◆ **Assignment**:
Using the text on finding a matrix $B$ with $BX = Y$, answer these in a few words each.
(a) In Hint 2, what kind of matrix is $P$?
(b) In the constructive approach, what is $q_j$?
(c) Which case is said to provide a counter-example?

◆ **Given text**:

───

Hint 2: If $X$ has some zero entries, since $X \neq 0$ prove that you can find some orthogonal matrix $P$ so that $PX$ has no zero entry.
Define $X'=PX$ and $Y'=PY$. Find a diagonal matrix $B'$ so that $B'X'=Y'$ and use $$ B=P^{-1}B'P $$
Ok, the last answer was not detailed enough, so here is another approach, which is constructive.
Pick some orthogonal matrix $Q$, hence $QQ^T = I$ and build $B$ as $B = Q\Lambda Q^T$, where $\Lambda$ is diagonal with it's entries $\Lambda_{jj}$ still left to determine. Then,
$BX =Y \Leftrightarrow Q\Lambda Q^TX =Y \Leftrightarrow \Lambda Q^TX = Q^TY $, which component-wise gives you the solution for $\Lambda_{jj}$ as $\Lambda_{jj} = \frac{q^T_jY}{q^T_jX}$. ($q_j$ is the jth column of $Q$).
This is a solution in case you do not mind, that $B\in \mathbb{C}^{n \times n}$. If you want $B\in \mathbb{R}^{n \times n}$, then even if $B$ is not symmetric, it might be impossible. Notice, that the case where $X = \bar{Y}$ provides a counter-example for that.

───

◆ **Dataset excerpts**:
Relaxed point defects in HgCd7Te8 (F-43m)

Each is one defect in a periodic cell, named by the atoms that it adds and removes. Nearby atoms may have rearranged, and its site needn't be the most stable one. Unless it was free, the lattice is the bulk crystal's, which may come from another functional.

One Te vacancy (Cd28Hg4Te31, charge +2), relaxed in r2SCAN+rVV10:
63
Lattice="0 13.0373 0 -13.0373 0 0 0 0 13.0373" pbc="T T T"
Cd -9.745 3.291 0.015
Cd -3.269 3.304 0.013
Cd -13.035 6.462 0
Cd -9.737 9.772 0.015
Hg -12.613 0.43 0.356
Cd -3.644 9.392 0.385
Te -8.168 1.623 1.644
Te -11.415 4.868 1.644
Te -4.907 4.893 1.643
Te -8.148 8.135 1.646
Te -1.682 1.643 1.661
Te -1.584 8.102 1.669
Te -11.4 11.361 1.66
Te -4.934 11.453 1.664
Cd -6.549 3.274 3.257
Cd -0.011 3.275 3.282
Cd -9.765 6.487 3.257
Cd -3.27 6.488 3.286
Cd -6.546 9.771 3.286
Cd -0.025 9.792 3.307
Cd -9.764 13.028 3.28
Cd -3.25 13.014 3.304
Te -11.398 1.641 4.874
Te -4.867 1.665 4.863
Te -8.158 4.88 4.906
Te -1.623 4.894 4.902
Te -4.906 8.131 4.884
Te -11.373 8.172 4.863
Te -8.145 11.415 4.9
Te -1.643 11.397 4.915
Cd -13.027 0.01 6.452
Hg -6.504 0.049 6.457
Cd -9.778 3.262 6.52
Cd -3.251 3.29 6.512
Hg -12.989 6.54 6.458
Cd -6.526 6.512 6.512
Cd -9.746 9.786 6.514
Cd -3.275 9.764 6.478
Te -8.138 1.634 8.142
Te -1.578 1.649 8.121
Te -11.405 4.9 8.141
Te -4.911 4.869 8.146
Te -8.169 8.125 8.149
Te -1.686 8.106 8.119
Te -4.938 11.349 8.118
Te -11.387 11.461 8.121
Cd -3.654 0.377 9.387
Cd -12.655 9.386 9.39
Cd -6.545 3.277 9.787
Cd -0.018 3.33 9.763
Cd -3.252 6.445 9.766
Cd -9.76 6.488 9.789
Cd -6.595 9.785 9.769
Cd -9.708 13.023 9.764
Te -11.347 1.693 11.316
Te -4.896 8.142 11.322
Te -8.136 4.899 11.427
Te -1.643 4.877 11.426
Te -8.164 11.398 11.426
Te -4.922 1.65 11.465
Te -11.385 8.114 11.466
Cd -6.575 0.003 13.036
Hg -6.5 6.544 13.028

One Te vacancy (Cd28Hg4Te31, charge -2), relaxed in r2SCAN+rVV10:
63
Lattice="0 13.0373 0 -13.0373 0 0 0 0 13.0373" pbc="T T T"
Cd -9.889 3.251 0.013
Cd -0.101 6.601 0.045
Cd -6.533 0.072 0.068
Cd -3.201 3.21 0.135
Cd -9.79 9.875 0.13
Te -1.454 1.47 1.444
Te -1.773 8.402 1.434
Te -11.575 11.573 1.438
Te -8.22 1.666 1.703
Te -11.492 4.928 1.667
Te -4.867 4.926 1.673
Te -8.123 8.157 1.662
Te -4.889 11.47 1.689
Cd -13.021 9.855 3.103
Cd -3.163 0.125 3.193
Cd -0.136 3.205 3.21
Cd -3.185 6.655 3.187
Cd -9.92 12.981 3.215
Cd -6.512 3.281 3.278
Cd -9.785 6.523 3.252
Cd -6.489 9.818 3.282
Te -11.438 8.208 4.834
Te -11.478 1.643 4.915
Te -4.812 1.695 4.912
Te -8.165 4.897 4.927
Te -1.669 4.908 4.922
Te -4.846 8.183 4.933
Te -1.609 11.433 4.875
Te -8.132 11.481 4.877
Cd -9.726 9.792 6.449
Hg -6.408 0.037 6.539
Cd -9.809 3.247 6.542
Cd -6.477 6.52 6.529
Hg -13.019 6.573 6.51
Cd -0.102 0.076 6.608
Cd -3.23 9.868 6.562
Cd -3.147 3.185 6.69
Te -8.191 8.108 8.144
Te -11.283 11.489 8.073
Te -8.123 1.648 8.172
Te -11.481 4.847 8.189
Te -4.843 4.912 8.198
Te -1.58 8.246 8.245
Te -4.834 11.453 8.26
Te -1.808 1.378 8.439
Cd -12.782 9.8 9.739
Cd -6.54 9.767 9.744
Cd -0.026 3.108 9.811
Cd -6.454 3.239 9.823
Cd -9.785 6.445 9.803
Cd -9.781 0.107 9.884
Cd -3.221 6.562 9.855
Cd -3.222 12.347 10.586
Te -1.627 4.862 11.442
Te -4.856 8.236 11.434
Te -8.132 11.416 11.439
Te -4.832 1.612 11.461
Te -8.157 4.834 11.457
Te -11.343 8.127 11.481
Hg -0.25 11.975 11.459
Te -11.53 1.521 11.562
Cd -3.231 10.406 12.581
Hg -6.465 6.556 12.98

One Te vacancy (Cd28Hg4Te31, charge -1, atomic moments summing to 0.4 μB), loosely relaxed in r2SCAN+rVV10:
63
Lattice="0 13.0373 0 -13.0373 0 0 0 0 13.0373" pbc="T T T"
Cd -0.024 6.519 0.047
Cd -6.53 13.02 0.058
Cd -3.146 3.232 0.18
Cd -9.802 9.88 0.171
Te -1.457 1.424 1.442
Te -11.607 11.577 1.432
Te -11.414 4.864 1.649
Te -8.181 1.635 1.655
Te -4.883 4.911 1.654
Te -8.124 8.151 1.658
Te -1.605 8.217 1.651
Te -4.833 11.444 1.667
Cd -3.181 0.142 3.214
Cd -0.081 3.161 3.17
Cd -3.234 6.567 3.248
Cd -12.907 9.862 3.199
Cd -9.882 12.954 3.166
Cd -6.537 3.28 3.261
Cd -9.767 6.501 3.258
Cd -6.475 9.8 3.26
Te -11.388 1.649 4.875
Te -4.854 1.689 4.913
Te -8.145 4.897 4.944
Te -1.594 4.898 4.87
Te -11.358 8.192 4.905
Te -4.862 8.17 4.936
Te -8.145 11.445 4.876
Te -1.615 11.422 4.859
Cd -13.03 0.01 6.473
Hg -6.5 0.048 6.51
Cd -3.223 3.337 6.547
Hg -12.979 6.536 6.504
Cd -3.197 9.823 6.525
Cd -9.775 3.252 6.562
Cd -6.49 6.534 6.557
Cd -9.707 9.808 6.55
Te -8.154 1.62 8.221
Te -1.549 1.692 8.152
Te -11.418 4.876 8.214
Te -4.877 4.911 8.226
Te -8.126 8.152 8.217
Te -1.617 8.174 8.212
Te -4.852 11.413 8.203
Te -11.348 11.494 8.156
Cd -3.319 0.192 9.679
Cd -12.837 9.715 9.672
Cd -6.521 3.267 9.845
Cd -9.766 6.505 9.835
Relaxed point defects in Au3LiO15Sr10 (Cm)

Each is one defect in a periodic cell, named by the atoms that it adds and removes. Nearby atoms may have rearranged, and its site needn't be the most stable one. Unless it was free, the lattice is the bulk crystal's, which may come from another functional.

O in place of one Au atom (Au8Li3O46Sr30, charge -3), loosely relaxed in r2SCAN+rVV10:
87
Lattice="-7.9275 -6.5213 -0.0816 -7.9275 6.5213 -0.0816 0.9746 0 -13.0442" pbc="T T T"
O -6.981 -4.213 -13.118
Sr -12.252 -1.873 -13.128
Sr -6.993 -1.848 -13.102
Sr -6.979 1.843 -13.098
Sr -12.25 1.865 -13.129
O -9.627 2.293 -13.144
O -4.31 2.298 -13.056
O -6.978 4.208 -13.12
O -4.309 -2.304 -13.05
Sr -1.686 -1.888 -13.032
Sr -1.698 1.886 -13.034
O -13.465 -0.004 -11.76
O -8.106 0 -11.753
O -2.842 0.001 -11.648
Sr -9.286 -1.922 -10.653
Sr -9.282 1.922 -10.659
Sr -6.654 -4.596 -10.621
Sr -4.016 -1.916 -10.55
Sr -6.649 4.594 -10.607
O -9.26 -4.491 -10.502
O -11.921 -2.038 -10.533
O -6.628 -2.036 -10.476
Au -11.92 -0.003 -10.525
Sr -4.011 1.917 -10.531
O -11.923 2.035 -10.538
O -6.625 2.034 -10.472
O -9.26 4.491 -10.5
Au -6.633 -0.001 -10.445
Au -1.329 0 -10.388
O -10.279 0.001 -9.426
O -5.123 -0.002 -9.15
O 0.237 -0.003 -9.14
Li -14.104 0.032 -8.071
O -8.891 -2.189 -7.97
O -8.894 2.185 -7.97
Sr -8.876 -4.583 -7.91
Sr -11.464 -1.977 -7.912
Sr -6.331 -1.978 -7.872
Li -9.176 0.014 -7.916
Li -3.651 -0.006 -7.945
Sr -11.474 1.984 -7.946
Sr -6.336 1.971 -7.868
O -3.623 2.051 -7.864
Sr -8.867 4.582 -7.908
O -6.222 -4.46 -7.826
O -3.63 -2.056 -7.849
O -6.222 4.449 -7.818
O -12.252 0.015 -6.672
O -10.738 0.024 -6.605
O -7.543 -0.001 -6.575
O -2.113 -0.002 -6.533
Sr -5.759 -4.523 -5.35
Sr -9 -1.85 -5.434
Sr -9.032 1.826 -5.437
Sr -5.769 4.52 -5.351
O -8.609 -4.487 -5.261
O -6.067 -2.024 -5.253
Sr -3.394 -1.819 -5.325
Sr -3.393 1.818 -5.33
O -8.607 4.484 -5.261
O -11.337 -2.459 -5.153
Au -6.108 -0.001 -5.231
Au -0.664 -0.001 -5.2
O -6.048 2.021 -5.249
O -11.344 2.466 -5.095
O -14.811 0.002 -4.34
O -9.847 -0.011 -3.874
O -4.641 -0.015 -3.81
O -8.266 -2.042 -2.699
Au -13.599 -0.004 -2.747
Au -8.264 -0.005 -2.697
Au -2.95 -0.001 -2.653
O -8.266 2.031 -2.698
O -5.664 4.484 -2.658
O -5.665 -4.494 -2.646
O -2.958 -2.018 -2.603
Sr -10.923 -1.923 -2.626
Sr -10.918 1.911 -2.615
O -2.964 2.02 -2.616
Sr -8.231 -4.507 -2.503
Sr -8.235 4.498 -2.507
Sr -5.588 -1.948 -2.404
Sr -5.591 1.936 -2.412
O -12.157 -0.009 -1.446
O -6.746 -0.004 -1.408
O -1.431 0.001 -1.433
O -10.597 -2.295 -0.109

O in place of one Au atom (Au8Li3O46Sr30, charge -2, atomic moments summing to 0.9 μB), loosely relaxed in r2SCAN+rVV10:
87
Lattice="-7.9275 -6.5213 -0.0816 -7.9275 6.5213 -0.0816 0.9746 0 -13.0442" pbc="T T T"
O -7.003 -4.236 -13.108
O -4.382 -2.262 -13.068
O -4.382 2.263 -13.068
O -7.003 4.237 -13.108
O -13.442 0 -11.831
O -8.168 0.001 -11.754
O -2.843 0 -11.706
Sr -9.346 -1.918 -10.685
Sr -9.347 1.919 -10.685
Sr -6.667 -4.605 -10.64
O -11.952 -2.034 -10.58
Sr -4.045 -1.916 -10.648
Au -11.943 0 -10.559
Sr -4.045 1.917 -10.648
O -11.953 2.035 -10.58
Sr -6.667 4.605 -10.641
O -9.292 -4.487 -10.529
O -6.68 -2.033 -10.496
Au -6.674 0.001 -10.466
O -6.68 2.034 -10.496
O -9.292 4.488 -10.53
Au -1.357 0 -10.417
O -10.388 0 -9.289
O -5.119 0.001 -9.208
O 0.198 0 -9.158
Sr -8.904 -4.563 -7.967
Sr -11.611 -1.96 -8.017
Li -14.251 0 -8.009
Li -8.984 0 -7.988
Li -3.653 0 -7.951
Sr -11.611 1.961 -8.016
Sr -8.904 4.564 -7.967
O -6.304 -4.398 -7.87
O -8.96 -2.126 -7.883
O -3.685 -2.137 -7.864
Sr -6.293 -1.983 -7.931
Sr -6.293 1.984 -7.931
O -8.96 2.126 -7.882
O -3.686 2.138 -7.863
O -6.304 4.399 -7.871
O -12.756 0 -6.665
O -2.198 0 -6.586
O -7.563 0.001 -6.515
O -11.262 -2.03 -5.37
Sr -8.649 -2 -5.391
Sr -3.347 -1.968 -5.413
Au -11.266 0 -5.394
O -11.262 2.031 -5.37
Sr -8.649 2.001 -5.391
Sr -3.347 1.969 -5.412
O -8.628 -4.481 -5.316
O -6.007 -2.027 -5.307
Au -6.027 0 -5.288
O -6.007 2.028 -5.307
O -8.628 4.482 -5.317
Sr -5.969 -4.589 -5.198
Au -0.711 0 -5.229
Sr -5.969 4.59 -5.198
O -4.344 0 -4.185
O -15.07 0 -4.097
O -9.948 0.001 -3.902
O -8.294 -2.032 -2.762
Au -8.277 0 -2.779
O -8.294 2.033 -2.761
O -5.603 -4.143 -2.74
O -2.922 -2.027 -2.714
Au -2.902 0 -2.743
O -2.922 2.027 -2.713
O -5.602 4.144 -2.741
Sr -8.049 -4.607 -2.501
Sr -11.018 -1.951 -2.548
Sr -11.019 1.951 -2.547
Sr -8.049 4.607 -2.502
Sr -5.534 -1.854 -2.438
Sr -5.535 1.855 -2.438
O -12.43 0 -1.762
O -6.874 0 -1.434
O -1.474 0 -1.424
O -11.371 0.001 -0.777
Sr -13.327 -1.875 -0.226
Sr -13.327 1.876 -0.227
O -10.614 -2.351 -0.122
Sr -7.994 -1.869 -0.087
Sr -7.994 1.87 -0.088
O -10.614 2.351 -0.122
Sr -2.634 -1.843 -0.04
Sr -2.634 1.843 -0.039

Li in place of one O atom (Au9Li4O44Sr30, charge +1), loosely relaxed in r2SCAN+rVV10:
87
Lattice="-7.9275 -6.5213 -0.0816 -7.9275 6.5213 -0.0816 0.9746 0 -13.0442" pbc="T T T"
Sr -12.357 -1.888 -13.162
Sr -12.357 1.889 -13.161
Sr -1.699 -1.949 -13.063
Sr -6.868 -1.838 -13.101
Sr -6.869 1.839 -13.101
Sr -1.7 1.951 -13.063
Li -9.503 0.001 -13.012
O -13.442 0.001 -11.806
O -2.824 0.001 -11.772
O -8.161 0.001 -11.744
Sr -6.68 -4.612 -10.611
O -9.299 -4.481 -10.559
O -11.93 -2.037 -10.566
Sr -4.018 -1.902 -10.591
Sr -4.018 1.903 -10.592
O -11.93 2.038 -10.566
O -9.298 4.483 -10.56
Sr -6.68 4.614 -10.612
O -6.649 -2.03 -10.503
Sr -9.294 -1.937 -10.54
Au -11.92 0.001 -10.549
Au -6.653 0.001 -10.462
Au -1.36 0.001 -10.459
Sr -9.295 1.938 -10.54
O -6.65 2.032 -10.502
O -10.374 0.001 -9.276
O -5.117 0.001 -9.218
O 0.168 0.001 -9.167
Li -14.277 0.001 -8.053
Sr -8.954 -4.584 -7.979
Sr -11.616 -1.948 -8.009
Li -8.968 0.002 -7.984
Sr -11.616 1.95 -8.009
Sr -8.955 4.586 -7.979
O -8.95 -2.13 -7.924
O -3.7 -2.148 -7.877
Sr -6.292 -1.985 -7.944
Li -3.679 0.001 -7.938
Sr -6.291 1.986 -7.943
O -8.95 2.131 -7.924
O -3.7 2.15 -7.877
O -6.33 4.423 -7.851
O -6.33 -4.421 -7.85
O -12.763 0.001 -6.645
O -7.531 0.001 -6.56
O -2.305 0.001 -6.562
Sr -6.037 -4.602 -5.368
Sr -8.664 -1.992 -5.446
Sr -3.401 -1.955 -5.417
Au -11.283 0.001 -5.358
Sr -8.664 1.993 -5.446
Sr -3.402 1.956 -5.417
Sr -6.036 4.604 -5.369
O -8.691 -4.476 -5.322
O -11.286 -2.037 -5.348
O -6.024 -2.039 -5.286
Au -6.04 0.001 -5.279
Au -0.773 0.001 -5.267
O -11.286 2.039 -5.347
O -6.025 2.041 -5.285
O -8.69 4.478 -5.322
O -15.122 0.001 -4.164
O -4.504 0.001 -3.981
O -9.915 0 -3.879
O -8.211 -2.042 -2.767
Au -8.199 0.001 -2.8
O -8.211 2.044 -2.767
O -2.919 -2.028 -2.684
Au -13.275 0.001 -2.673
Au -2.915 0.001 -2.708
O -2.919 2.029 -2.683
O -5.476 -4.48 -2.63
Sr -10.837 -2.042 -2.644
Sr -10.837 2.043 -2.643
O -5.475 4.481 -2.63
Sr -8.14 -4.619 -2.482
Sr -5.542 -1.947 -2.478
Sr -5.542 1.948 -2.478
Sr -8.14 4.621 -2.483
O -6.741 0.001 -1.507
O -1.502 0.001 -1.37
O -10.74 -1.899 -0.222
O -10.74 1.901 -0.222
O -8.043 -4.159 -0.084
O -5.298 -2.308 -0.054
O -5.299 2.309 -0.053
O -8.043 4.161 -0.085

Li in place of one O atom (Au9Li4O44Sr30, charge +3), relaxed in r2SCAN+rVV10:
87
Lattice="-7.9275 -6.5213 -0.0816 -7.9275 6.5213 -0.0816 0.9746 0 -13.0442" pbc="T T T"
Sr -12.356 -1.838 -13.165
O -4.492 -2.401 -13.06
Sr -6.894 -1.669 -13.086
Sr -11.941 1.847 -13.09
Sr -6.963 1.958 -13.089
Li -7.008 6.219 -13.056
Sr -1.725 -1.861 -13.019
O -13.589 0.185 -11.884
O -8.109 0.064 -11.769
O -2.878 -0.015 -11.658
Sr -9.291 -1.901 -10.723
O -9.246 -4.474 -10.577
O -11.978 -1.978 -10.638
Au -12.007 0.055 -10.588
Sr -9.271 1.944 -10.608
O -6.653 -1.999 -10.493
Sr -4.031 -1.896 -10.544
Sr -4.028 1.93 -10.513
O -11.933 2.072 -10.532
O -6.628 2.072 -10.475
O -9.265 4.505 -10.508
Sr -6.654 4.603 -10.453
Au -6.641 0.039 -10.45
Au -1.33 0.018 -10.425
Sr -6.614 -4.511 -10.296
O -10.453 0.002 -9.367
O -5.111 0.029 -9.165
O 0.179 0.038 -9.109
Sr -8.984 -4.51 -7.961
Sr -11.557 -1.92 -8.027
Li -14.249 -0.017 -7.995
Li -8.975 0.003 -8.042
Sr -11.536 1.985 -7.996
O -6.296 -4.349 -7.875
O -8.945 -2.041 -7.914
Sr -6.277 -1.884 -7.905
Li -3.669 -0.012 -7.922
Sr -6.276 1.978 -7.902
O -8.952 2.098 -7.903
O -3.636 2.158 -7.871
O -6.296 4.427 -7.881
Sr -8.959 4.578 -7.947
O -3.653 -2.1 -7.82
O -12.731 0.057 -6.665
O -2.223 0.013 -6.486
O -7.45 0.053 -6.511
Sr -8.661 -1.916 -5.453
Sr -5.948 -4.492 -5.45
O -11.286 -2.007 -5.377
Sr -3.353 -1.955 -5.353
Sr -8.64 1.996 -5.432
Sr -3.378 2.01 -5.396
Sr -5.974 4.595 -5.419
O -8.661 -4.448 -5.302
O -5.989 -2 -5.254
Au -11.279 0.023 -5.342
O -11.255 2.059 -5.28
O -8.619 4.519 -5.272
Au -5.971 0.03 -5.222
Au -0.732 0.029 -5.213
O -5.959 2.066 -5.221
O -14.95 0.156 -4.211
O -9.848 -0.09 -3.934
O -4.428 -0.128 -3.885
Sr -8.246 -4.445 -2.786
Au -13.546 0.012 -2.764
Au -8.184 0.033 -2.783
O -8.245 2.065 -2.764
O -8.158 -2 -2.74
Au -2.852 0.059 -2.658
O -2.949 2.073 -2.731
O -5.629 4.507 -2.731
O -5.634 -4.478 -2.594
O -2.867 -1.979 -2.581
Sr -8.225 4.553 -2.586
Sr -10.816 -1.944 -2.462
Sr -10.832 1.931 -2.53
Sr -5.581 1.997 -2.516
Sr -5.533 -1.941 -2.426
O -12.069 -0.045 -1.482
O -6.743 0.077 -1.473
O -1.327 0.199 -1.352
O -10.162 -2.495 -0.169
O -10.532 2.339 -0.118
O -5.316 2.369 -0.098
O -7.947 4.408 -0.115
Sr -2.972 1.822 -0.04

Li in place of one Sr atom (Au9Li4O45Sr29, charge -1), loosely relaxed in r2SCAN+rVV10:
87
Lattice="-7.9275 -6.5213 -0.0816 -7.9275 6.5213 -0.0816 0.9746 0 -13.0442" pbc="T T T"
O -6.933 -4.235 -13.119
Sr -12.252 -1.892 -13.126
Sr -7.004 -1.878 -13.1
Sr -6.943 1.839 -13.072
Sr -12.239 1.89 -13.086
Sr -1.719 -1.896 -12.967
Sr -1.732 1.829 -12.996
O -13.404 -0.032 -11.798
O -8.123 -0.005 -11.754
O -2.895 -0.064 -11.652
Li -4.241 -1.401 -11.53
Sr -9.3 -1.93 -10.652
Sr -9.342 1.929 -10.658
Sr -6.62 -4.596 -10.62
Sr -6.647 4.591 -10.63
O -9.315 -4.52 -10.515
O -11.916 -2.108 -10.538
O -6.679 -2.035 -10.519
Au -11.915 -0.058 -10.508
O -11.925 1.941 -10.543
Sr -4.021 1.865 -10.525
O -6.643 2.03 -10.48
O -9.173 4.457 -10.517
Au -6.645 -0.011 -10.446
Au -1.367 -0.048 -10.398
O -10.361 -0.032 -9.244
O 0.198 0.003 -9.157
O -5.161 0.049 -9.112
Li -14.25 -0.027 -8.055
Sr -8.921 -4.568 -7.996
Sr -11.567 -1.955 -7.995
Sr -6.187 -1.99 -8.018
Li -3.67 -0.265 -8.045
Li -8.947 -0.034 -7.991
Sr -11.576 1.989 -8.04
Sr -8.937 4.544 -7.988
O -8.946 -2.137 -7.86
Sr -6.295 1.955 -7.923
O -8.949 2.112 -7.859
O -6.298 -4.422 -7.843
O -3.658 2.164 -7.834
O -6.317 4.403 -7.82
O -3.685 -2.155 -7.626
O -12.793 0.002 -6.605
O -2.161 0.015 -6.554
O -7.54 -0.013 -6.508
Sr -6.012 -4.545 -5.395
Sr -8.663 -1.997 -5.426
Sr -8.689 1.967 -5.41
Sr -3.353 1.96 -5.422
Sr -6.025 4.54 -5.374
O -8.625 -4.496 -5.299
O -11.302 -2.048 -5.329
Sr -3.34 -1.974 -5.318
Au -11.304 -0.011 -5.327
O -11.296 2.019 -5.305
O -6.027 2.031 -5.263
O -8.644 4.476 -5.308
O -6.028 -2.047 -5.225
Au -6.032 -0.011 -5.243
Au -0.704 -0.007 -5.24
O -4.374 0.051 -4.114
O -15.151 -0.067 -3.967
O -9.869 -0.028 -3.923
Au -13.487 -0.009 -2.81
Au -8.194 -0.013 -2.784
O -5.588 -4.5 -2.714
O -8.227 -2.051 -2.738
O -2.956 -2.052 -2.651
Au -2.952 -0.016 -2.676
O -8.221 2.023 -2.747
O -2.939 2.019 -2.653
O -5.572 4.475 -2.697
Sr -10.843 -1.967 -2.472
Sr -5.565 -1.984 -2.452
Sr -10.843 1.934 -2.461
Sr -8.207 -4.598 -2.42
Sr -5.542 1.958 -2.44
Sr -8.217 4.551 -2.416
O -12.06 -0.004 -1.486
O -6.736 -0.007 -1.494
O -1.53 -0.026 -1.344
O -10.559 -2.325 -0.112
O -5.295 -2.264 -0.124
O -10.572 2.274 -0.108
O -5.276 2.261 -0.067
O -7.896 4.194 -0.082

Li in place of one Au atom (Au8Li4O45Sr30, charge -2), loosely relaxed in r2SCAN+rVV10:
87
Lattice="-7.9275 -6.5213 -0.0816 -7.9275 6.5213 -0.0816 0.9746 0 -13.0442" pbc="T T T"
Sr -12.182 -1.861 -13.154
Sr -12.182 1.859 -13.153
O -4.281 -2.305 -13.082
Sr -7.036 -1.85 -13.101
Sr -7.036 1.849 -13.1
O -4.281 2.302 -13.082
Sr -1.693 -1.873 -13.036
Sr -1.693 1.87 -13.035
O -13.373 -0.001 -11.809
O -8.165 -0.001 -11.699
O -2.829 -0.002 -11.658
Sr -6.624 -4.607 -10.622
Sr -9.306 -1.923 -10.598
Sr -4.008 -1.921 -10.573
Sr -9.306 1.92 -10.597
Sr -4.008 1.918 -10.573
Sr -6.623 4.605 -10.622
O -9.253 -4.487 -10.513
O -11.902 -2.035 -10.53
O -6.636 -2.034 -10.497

───

◆ **Written response**:
(a) An orthogonal matrix.
(b) The jth column of $Q$.
(c) The case where $X = \bar{Y}$.